» ACTIVITY 1: According to the cookie passage below, what color should the edges be starting to turn when you take the cookies out of the oven?
» ACTIVITY 2: Say yes or no to whether each statement agrees with the cookie passage, and quote the words that settle it: (a) pumpkin stops holding moisture as the cookies cool; (b) the centers should still look a little soft when the cookies come out of the oven; (c) the cookies finish getting firm on the hot baking sheet.

David’s Tip: Don’t overbake these cookies. Pumpkin continues holding moisture as the cookies cool, so pulling them from the oven when the centers still look slightly soft helps keep that chewy bakery-style texture instead of turning cakey or dry.
Why You’ll Love This Recipe

The Ingredient Breakdown

Top Tip for an Irresistible “Chew”
To keep these cookies from turning into hard discs, watch your bake time like a hawk. Remove them from the oven the exact second the edges just start to turn a light golden brown. They might look slightly under-set in the center, but they will finish firming up on the hot baking sheet as they cool, locking in a soft, bakery-style chew.
How to Make Pumpkin Peanut Butter Cookies (Step-by-Step)

» DATA LISTING:

Calculated properties

WOI$_2$* on Si-terminated t-WSi$_2$(112)
functional: rev-vdW-DF2
remark: this method missed its lab check on binding energies; the surface itself rearranges; some starts fell apart, so it may be short-lived
harmonic Gibbs free energy of adsorption at 10 Pa and 200 °C: -3.15 eV
harmonic Gibbs free energy of adsorption at 10 Pa and 300 °C: -2.84 eV
harmonic Gibbs free energy of adsorption at 10 Pa and 400 °C: -2.52 eV

AlSb (F-43m, cubic), vacancy on Sb's site, charge +3, no free-carrier scattering, 1e20 defects/cm³
functional: PBEsol (partly with r2SCAN force constants) + T-matrix and Boltzmann transport
remark: the same calculation in r2SCAN missed its lab check on dopants that give free carriers; the defect's scattering is probably a little low; a lower structure may have been missed; this charge state may not be the stable one
200 K lattice thermal conductivity: 13.8 W m⁻¹ K⁻¹
400 K lattice thermal conductivity: 9.04 W m⁻¹ K⁻¹
600 K lattice thermal conductivity: 6.97 W m⁻¹ K⁻¹

an O vacancy in a stack of amorphous HfO2 between W(110) electrodes, 1.3 Å from the electrode's outer plane at interface 2, at a site bonded to 1 Hf + 3 W, 8.8×10¹³ per cm²
functional: DFT (r2SCAN)
remark: one site in one model; not checked against measurements
ΔE$_f$ at the gate-electrode Fermi level, O$_2$ molecules as reference: 4.29 eV
reaction energy for O scavenging from this site by the electrode, interstitial incorporation in its interior (negative = exothermic): 4.47 eV
ΔE$_{seg}$ of O from this site to the nearer interface (negative = favourable): -0.64 eV

gaseous Fe(dmbd)(CO)2⁻, doublet, anion of: dicarbonyl(2,3-dimethylbutadiene)iron
functional: ωB97X-D3(BJ)
Fe partial atomic charge (Hirshfeld): -0.03 e
Hirshfeld charge on the 2,3-dimethylbutadiene ligand: -0.50 e
Hirshfeld charge on each CO ligand: -0.24 e
Hirshfeld spin density on Fe: 1.25
Hirshfeld spin population on the 2,3-dimethylbutadiene ligand: -0.04
minimum Hirshfeld spin population on a single CO ligand: -0.11

one phosphorus atom incorporated on the cobalt sublattice of CoSi$_2$ at 0.7 Å below the silicon-terminated (111) face
functional: rev-vdW-DF2
P height above the topmost atoms of the clean surface: -0.17 Å
shift of P from its lattice site: 0.52 Å
shortest P–Si distance: 2.40 Å
Bader net atomic charge Q(P): -1.14 e
maximum atomic displacement d$_{max}$ in the host: 0.26 Å

4H-SiC, Cu replacing Si (CuSi), on the hexagonal site of Si, net spin 2 μB at charge +1 and 3 μB at charge 0
functional: HSE06 + one-dimensional multiphonon theory
remark: the spin is unsure; such values missed their lab check badly, and real capture can be far faster
hole capture cross section by direct multiphonon emission at 300 K for the defect in charge state 0: 1.1e-14 cm²
hole capture cross section by direct multiphonon emission at 150 K for the defect in charge state 0: 1.7e-14 cm²
hole capture cross section by direct multiphonon emission at 450 K for the defect in charge state 0: 8.1e-15 cm²
hole capture coefficient C$_p$ at 300 K by direct multiphonon capture, initial charge state 0: 1e-07 cm³/s
thermal activation energy of σ$_p$ near 300 K, hole capture by the defect in charge state 0: -0.02 eV

H penetration into Al$_3$Sc(111) (Al/Sc termination), 1.1 H atoms/nm², from its most stable site on the surface to that up to 2.15 Å deep
functional: RPBE on rescaled rev-vdW-DF2 geometries
remark: not checked against measurements
energy barrier for the entire pathway, neglecting zero-point vibrational energy: 0.68 eV

a-In-Ga-O (cation ratio In:Ga = 1:5), Ga atom (with a share of the trapped electrons; neighbours O at 1.91, 1.94, 2.05 and 2.14 Å; nearest metal In at 2.64 Å; 1.76 Å from the defect) at an O vacancy (charge 0; the missing O was bonded to 1 In and 2 Ga; nearest metals In at 1.5 Å, Ga at 1.8 Å, Ga at 2.5 Å, Ga at 3.4 Å and Ga at 3.7 Å)
functional: HSE06 ΔSCF on r2SCAN geometries
remark: not checked against measurements; a learned potential made the glass
E$_B$(Ga 2p) − ⟨E$_B$(Ga 2p, defect-free film)⟩: -0.30 eV

organosilicate glass (SiCOH) with two methyl groups to three Si (modelled as Si27C18O45H54), one CO2 molecule, at one cell's lowest site, centred 2.52 Å from the nearest atom of the undisturbed glass, closest contact O to H 2.55 Å
functional: PBE0-D3(BJ) on r2SCAN+rVV10 geometries
remark: not checked against measurements; the glass is a bond-switching model
solution energy E$_{sol}$ (gas-phase reference, negative = bound): -0.30 eV

methylated amorphous SiO$_2$ with 2.8 × 10¹⁴ Si-CH$_3$/cm² and 1.4 × 10¹⁴ OH/cm² (SiOCH model), RuO4 adsorbed on a full inhibitor layer of (dimethylamino)trimethylsilane (bound by SiMe3(NMe2) + H* → SiC3H9* + C2H7N; 0.7 per nm²), 1.45 nm² cell
functional: transition-state theory on HSE06-D3(BJ)//r2SCAN+rVV10
remark: not checked against measurements; one patch of a glass that a learned potential made; the slab may have a lower form; with estimated vibrations
E$_a$(molecular desorption, 250 °C) in the Arrhenius rate law: 0.57 eV
log10 of the molecular desorption rate constant in s⁻¹ at 150 °C: 8.5
log10 of the molecular desorption rate constant in s⁻¹ at 250 °C: 9.9
log10 of the molecular desorption rate constant in s⁻¹ at 350 °C: 10.7

dissociation of CrOF$_4$ into CrOF$_3$ and F in the gas phase
functional: PBE0-D3(BJ)//ωB97X-D3(BJ)
remark: not checked against measurements; the double hybrid and the other functionals disagree
BDE at 0 K: 1.50 eV

B2 RuAl (Pm-3m, cubic), Ga replacing Ru (GaRu)
functional: DFT-PBEsol
remark: not checked against measurements
ΔE$_f$ at a hydrostatic volume change ΔV/V$_0$ = -1.5%: 57 meV
ΔE$_f$ at a hydrostatic volume change ΔV/V$_0$ = +1.5%: -60 meV
ΔE$_f$ at -2% biaxial strain in the (001) plane: 49 meV
ΔE$_f$ at +2% biaxial strain in the (001) plane: -107 meV
strain-induced shift in formation energy, uniaxial stress along [100], ε = -1%: 10 meV
strain-induced shift in formation energy, uniaxial stress along [100], ε = +1%: -17 meV

the gas-phase dissociative ionization e⁻ + TaOCl2 → TaCl2 + O⁺ + 2 e⁻
functional: PBE0-D3(BJ)//ωB97X-D3(BJ)
remark: not checked against measurements; a ground state's spin is unsure
0 K thermochemical threshold energy: 21.73 eV

dissociation of adsorbed CNH into adsorbed CN and H on Ru(0001)
functional: RPBE//rev-vdW-DF2
barrier height from the adsorbed reactant to the transition state: 0.91 eV

aqueous conversion of [Fe(C4H3O6)(H2O)3] (octahedral, sextet, ligand bound by 1 alcohol O and 2 carboxyl O, protonated at alcohol O) to [Fe(C4H4O6)(OH)(H2O)2] (octahedral, sextet, ligand bound by 1 alcohol OH and 2 carboxyl O, protonated at alcohol O and coordinated alcohol O), balanced by liquid water; ligand, in any protonation state: L-tartrate
functional: ωB97M-V/SMD//B3LYP-D4 with no outer waters
remark: not checked against measurements
standard Gibbs energy change at 25 °C: 8.9 kJ mol⁻¹

otherwise passivated Si(001)-(2×1):Cl surface, reaction Si(SiH3)4(g) → Si(SiH3)3* + SiH3* (dissociative adsorption) at the two atoms of one dimer (bare Si and bare Si), 2.36 nm² cell
functional: r2SCAN+rVV10
remark: its k-points omit Γ, so the gap may be too wide
slab HOMO energy vs. vacuum before reaction: -6.06 eV
vacuum-referenced LUMO level of the slab prior to the reaction: -4.90 eV

SiClN(CH$_3$)$_2$(ads) → SiN(CH$_3$)$_2$(ads) + Cl(ads) on Ni-terminated δ-Ni$_2$Si(100) (axes b < a < c)
functional: rev-vdW-DF2
remark: this method missed its lab check
barrier height from the adsorbed reactant to the transition state: 0.37 eV

adlayer of MoCp on Si-terminated hexagonal MoSi2(10-11), 1.78 nm² cell
functional: rev-vdW-DF2
remark: the surface itself rearranges; at best metastable in rev-vdW-DF2; may be far too high, as forms that rebuild the surface were set aside
electron work function at a surface coverage of 5.6 nm⁻²: 3.55 eV
adsorbate Bader charge, averaged over the adlayer, at 5.6 adsorbates/nm²: 0.10 e

imidazole adsorbed on amorphous Si2N2O with 1.7 NH2, 3.4 OH and 3.4 NH per nm², coverage 0.85 per nm², intact
functional: r2SCAN+rVV10
remark: not checked against measurements; one small patch, and a learned potential made the glass; the surface is metastable, as it has a lower form
adsorption energy (negative if bound): -0.86 eV

ScI$_3$ (R-3, rhombohedral)
functional: rev-vdW-DF2
remark: not checked against measurements
formation enthalpy (from solid Sc and I₂ gas): -1.6 eV atom⁻¹

bare TiSi$_2$(001) in the C54 phase, bis(dimethylamino)dimethylsilane adsorbed, 1.57 nm² cell
functional: transition-state theory on rev-vdW-DF2//r2SCAN+rVV10
remark: not checked against measurements; the slab has a lower form
E$_a$(molecular desorption, 250 °C) in the Arrhenius rate law: 1.11 eV
log10 of the molecular desorption rate constant in s⁻¹ at 150 °C: 6.2
log10 of the molecular desorption rate constant in s⁻¹ at 250 °C: 8.8
log10 of the molecular desorption rate constant in s⁻¹ at 350 °C: 10.5
log10 of the molecular desorption rate constant in s⁻¹ at 450 °C: 11.7

amorphous In-Ga-Zn-O (In:Ga:Zn = 1:1:4), O atom (bonded to 2 In and 2 Zn; 3.56 Å from the defect) at interstitial H (charge -1; as a hydroxyl; nearest metals Ga at 2.5 Å, Zn at 2.7 Å, In at 2.8 Å, Ga at 3.4 Å and Zn at 3.6 Å)
functional: DFT (r2SCAN)
remark: not checked against measurements; a learned potential made the glass; metals trap two of the electrons, and in HSE06 such forms are almost never as stable as charge +1; includes a lasting rearrangement of the glass; without the cell's charged background, about 0.2 eV higher per unit of positive charge; with the core hole its sign may differ
initial-state ΔBE(O 1s) vs. the O mean in the defect-free film: 0.25 eV
initial-state chemical shift of the O 1s XPS binding energy from the same atom's defect-free value: 0.14 eV

a-HfO$_2$ (6.7 OH/nm²), O atom (bonded to C) of intact adsorbed CO, coverage 0.84 per nm²
functional: HSE06 ΔSCF on r2SCAN+rVV10 geometries
remark: its lab check passed, but had no case like this; one small patch, and a learned potential made the glass; less sure, as electrons probably drifted into a level that the hole pulls down
O 1s binding energy (referenced to the vacuum level of the adsorbate-free surface, calibrated to one measured line): 540.34 eV
O 1s CLS relative to the substrate component: 5.99 eV

Cl occupying the oxygen site in amorphous 5:1:6 In-Ga-Zn oxide, at an O site originally bonded to Ga at 1.82 Å, In at 2.13 Å, In at 2.19 Å, Fermi level at the conduction band minimum, against ½Cl2 and ½O2
functional: DFT (r2SCAN)
remark: a learned potential made the glass; not checked against measurements; one site in one model; in a larger cell the conduction band may take its electrons
E$_{form}$, charge state -1: 4.50 eV

nitrogen incorporated in place of oxygen in the amorphous InGaZnO$_4$ network, at an O site originally bonded to In at 2.06 Å, Zn at 2.16 Å, In at 2.21 Å, In at 2.24 Å
functional: HSE06 (relaxed in HSE06)
remark: a learned potential made the glass; not checked against measurements, and a related check on crystals missed; one site in one model
(1+/0) CTL below the CBM: 1.60 eV
(1+/0) CTL above the VBM: 1.03 eV

a-Ta$_2$O$_5$ (4.7 OH/nm²), reaction O-H* + SiMe2(NMe2)2 → O-SiMe2(NMe2)* + HNMe2 (SiMe2(NMe2)2 = bis(dimethylamino)dimethylsilane), 1.27 nm² cell, gas at 10 Pa
functional: transition-state theory on optB88-vdW//r2SCAN+rVV10
remark: not checked against measurements; one patch of a glass that a learned potential made; the slab has a lower form; with estimated vibrations
Arrhenius desorption energy E$_{des}$ of the gaseous product, T = 250 °C: 0.68 eV
log10 of the desorption rate constant of the gaseous product in s⁻¹ at 250 °C: 8.5

LuPd$_2$Sn (Fm-3m, cubic), r2SCAN structure
functional: DFT (r2SCAN)
resistivity–mean free path product, constant-λ approximation: 13.8 ×10⁻¹⁶ Ω m²

Re$_2$Al (I4/mmm, tetragonal), interstitial Re ($\mathrm{Re_{i}}$)
functional: RPBE + dilute-defect thermodynamics
remark: not checked against measurements; a host atom left its site as it relaxed; may not be converged with the cell's size
E$_f$,eff (low T, stoichiometric composition): 7.56 eV

gas-phase reaction SeH(NH2) → Se + NH3
functional: r2SCAN-D4//PBE0-D3(BJ)
remark: not checked against measurements; the products need a change of spin
ΔH^‡(298 K), single step: 145.9 kJ mol⁻¹

B-doped anatase TiO$_2$ with 1 B on the Ti sublattice and 1 H at interstitial sites per 8 f.u., lowest arrangement found, stress-free
functional: r2SCAN+rVV10
remark: this method missed its lab check; these methods wrongly put other TiO2 phases below rutile
ΔE vs. rutile: 38.0 meV per formula unit

amorphous form of Ga$_2$O$_3$, O atom (bonded to 3 Ga; 2.61 Å from the defect) at an O vacancy holding one H (charge -1; as H on metal; the missing O was bonded to 3 Ga; nearest metals Ga at 1.7 Å, Ga at 1.8 Å, Ga at 2.5 Å, Ga at 3.0 Å and Ga at 3.7 Å)
functional: DFT (r2SCAN)
remark: such values missed their lab check; a learned potential made the glass; metals trap two of the electrons, and in HSE06 such forms are almost never as stable as charge +1; the sign means little, as η is near 1
¹⁷O quadrupolar coupling constant C_Q: 2.97 MHz
EFG asymmetry parameter η: 0.96

β-Si3N4(0001) with 6.0 OH and 6.0 NH per nm², reaction O-H* + Ru(PhEt)(Et-chd) → O-Ru(PhEt)(Et-chd·H)* (Ru(PhEt)(Et-chd) = (1-ethyl-1,4-cyclohexadiene)(ethylbenzene)ruthenium), 1.50 nm² cell
functional: HSE06-D3(BJ)//r2SCAN+rVV10
remark: not checked against measurements; the slab has a lower form
energy of the adsorbed products relative to the separated reactants: -0.31 eV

» RESPONSE AREA 1: A light golden brown.

» RESPONSE AREA 2:
(a) No: "Pumpkin continues holding moisture as the cookies cool".
(b) Yes: "pulling them from the oven when the centers still look slightly soft helps keep that chewy bakery-style texture".
(c) Yes: "they will finish firming up on the hot baking sheet as they cool".